The emotions of those who did not see their candidate succeed include disbelief, loss, depression, anger, and a feeling of helplessness – to name only a few. Mental health counselors report an increase in clients who are struggling to deal with election results and these same counselors say that they themselves are having problems with the new reality. Meanwhile, advice from the “winning side” is often a harsh scold that “Losers should get over it!”
Meanwhile, protest marches continue in cities across the nation as negative actions of the new administration extend in ways not previously imagined. These actions, along with the chaos, confusion and conflicting messages, make fear a dominant feeling among those who are not supporters of the president.
It should also be noted that fear played a major role during the campaign as it was used to manipulate people for votes. Well documented falsehoods were used as threats that basic human needs like work, healthcare and safety would be lost if he was not elected.
“God and country” nationalism was used to portray the U.S. as a victim exploited by other nations. Race, religion and gender were skillfully used to pit “us against them.”
As of this writing, there are numerous requests for investigations of Russia’s involvement in the U.S. election, including Russian ties to the president, his associates and cabinet members. Serious conflicts of interest of the administration, cabinet and staff are at stake.

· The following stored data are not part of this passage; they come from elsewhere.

Machine-learning estimates for known or invented materials:

SrIrF6 (space group P-31c), (10-10) surface, from the bulk band edges
functional: ML-DFT-r2SCAN
ionization energy: 6.64 eV

crystalline Be/a-ZrO2, interfacial oxygen 7 nm⁻²
functional: ML-DFT-r2SCAN
remark: a learned potential made the glass
work of separation with slabs frozen at the interface geometry: 3.25 J/m²

MgS0.0625Se0.9375/In0.625Al0.3125Ga0.0625As0.8125Sb0.1875 on AlAs0.5Sb0.5(001)
functional: ML-HSE06 + spin-orbit coupling
remark: this method failed a lab check
conduction band lineup (In0.625Al0.3125Ga0.0625As0.8125Sb0.1875 measured from MgS0.0625Se0.9375): -0.72 eV

ZnS1−xTex (x = 0.4375)–Si1−xGex (x = 0.15625) heterointerface on Al0.4375Ga0.5625As(110)
functional: ML-HSE06 + spin-orbit coupling
remark: this method failed a lab check
valence band lineup (ZnS0.5625Te0.4375 measured from Si0.84375Ge0.15625): -0.63 eV

AgCo2S3 (space group P-3m1)
functional: ML-DFT-r2SCAN
free-carrier plasma frequency: 1.07 eV

Pb3P4 (space group Fdd2), at 300 K
functional: ML-r2SCAN+rVV10
κL (isotopically pure): 1.79 W/m-K

ordered CuIn0.5Ga0.5S2 (space group P-3m1)
functional: ML-DFT-r2SCAN
modulus of rigidity: 28.0 GPa

Cs2WO2F4 (space group C2/c)
functional: ML-DFT-r2SCAN
estimated bandgap: 4.68 eV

Some connections – Russian oil production for example – are well known, some continue to surface, and there have been reports of other activities over a number of years. Meanwhile, the commitment by the president during the election campaign that he would disclose his tax returns after audit remains only a promise to this day, and the IRS has made it clear for some time that audit is not a legitimate excuse for not making tax returns public.
This is important information since these documents can show financial conflicts of interest in the U.S. and abroad. In addition, the promised clear separation of the president’s businesses from the presidency has not occurred.
A recent letter to the editor of an Oklahoma newspaper summarized frequent concerns that the president is an egomaniac, pathological liar who is racist, sexist, and homophobic, who ignores facts, is irrational and temperamental. The letter continued to say that the president is insulting and vulgar, a three times married philanderer who brags about groping women, and that as a businessman he often stiffed his employees and founded a for-profit non-accredited university that charged high tuition without providing promised content, ending finally in settled class-action lawsuits in November 2016.
So, what is the intent when people quote FDR’s words not to be fearful?
There are certainly people who spend their lives paralyzed by emotions that are not reality based. The list of psychological phobias is long: fear of spiders and snakes, fear of heights, open and closed places, and many more. However, documented actions during the new administration, and the encouragement of violence against certain people during his campaign, extend far beyond such phobias.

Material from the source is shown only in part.